Sunday, August 12, 2007

How to Retract a Misstatement

Misstatements on the modern campaign trail, when everything you say is YouTubable, are inevitable. The trick is how to get past them.

Mitt Romney (again) shows how it's done: first, promptly make public audio or video of the controversial remarks, then apologize without recrimination or qualification.


Q: "How many of your five sons are currently serving in the U.S. military? And if none of them are, how do they plan to support this war on terrorism by enlisting in our U.S. military?"

A: "[O]ne of the ways my sons are showing support for our nation is helping to get me elected because they think I'd be a great president. And my son, Josh, bought the family Winnebago, and has visited 99 counties, most of them with his three kids and his wife, and I respect that and respect all of those and the way they serve this great country."

Retraction: "I misspoke there. I didn't mean in any way to compare service in the country with my boys in any way. Service in this country is an extraordinary sacrifice being made by individuals and their families. . . . I'm very pleased and proud of my boys and the help they're doing for their dad, but it's not service to the country. It's service for me. And there's just no comparison there."

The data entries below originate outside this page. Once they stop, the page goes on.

Experimentally, LiCuO (I4/mmm) has a formation enthalpy of -391.9 kJ/mol, or -1.354 eV/atom (powder, 298 K, oxide melt drop solution calorimetry). When LiCuO (space group Cmme) is calculated with LDA (remark: doubtful: it includes the strain energy of another functional's geometry), the formation energy from the elements is -1.16 eV per atom.

We ran PBEsol on Al2GaBN4 (space group No. 1) (remark: doubtful: it includes the strain energy of another functional's geometry) and found that its formation energy from the elements is -1.00 eV per atom.

When BiRbNa2I6 (space group No. 225) is calculated with PBEsol, the formation energy from the elements is -0.93 eV per atom.

We ran PBE on V9Co2As4 (space group P4/mbm) and found that its formation energy from the elements is -0.25 eV per atom.

When SnCo2PO7 (space group No. 8) is calculated with PBE+U, the formation energy from the elements is -1.92 eV per atom.

When In3SrNaP4 (space group No. 215) is calculated with RPBE+D3, the formation energy from the elements is -0.34 eV per atom.

When Mn2PtFe (space group No. 216) is calculated with MACE-MPA-0 (machine-learned potential), the formation energy from the elements is -0.06 eV per atom.

When NiMnCa2O5 (space group No. 46) is calculated with PBE+U, the formation energy from the elements is -2.36 eV per atom.

We ran AM05 on W2HfN3 (space group No. 10) (remark: doubtful: it includes the strain energy of another functional's geometry) and found that its formation energy from the elements is -0.49 eV per atom.

When TaNbN2 (space group P-6) is calculated with PBE (remark: doubtful: it includes the strain energy of another functional's geometry), the formation energy from the elements is -1.18 eV per atom.

When Sn7Ge2Si7 (space group No. 156) is calculated with TPSS (remark: doubtful: it includes the strain energy of another functional's geometry), the formation energy from the elements is 0.17 eV per atom.

We ran PBE on CuAgSc2 (space group No. 99) (remark: doubtful: it includes the strain energy of another functional's geometry) and found that its formation energy from the elements is -0.15 eV per atom.

We ran SCAN on HfTiCoSi2 (space group I-4m2) (remark: doubtful: it includes the strain energy of another functional's geometry) and found that its formation energy from the elements is -0.52 eV per atom.

When NbWHfC3 (space group No. 156) is calculated with PBEsol (remark: doubtful: it includes the strain energy of another functional's geometry), the formation energy from the elements is -0.53 eV per atom.

We ran r²SCAN on CoVSi (space group No. 216) (remark: doubtful: it includes the strain energy of another functional's geometry) and found that its formation energy from the elements is -0.54 eV per atom.

When InY2N3 (space group No. 15) is calculated with PBE, the formation energy from the elements is -1.04 eV per atom.

When AgCu4Al5 (space group C2/m) is calculated with PBE, the formation energy from the elements is -0.17 eV per atom.

We ran PBE on Mn4SiP8 (space group No. 88) and found that its formation energy from the elements is -0.14 eV per atom.

We ran LDA on InGaO3 (space group No. 161) (remark: doubtful: it includes the strain energy of another functional's geometry) and found that its formation energy from the elements is -2.01 eV per atom.

We ran LDA on As2PBr (space group P3m1) (remark: doubtful: it includes the strain energy of another functional's geometry) and found that its formation energy from the elements is -0.11 eV per atom.

When hafnium digermanide (space group No. 70) is calculated with PET-OMAD-S (machine-learned potential), the formation energy from the elements is -0.54 eV per atom.

When Ti2PbSrO6 (space group No. 25) is calculated with LAK (remark: doubtful: it includes the strain energy of another functional's geometry), the formation energy from the elements is -3.08 eV per atom.

In the lab, AlSb (zincblende, F-43m) shows a formation enthalpy of -50.4 kJ/mol (298.15 K). We ran LDA on aluminum antimonide (space group No. 205) and found that its formation energy from the elements is -0.06 eV per atom.

When Ba2SnTiO6 (space group P4/mmm) (started as P4/mmm) is calculated with PBEsol (remark: doubtful: it includes the strain energy of another functional's geometry), the formation energy from the elements is -2.76 eV per atom.

We ran MACE-MPA-0 (machine-learned potential) on Al2PtIr (space group No. 123) and found that its formation energy from the elements is -0.94 eV per atom.

When WBaSb2 (space group No. 139) is calculated with revTPSS (remark: doubtful: it includes the strain energy of another functional's geometry), the formation energy from the elements is -0.25 eV per atom.

We ran PBE+D3(BJ) on GaB3N3As (space group No. 25) and found that its formation energy from the elements is 0.08 eV per atom.

When Pd2BaCTe (space group No. 99) is calculated with PET-MAD-S 1.6 (machine-learned potential), the formation energy from the elements is -0.15 eV per atom.

When ReTaS2Se2 (space group No. 156) is calculated with LDA (remark: doubtful: it includes the strain energy of another functional's geometry), the formation energy from the elements is -0.69 eV per atom.

We ran SCAN on TaCrCN (space group R3m) (remark: doubtful: it includes the strain energy of another functional's geometry) and found that its formation energy from the elements is -0.69 eV per atom.

When ScLi (space group No. 99) is calculated with PBEsol, the formation energy from the elements is 0.12 eV per atom.

When Al2Se2ClBr (space group Pmm2) is calculated with r²SCAN (remark: doubtful: it includes the strain energy of another functional's geometry), the formation energy from the elements is -1.19 eV per atom.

Not only does this strategy benefit Romney; it also benefits the transparency movement.

Update (8/15): Media Matters catalogs the indifference of both the MSM and blogs to Romney's offensive remark. "In the end, it took nearly 96 hours for a big-time journalist," Chris Wallace of Fox News, to confront this "pro-war Republican with no military connection or tradition."

By contrast, when the news broke about John Edwards's costly coiffure, the media jumped on it.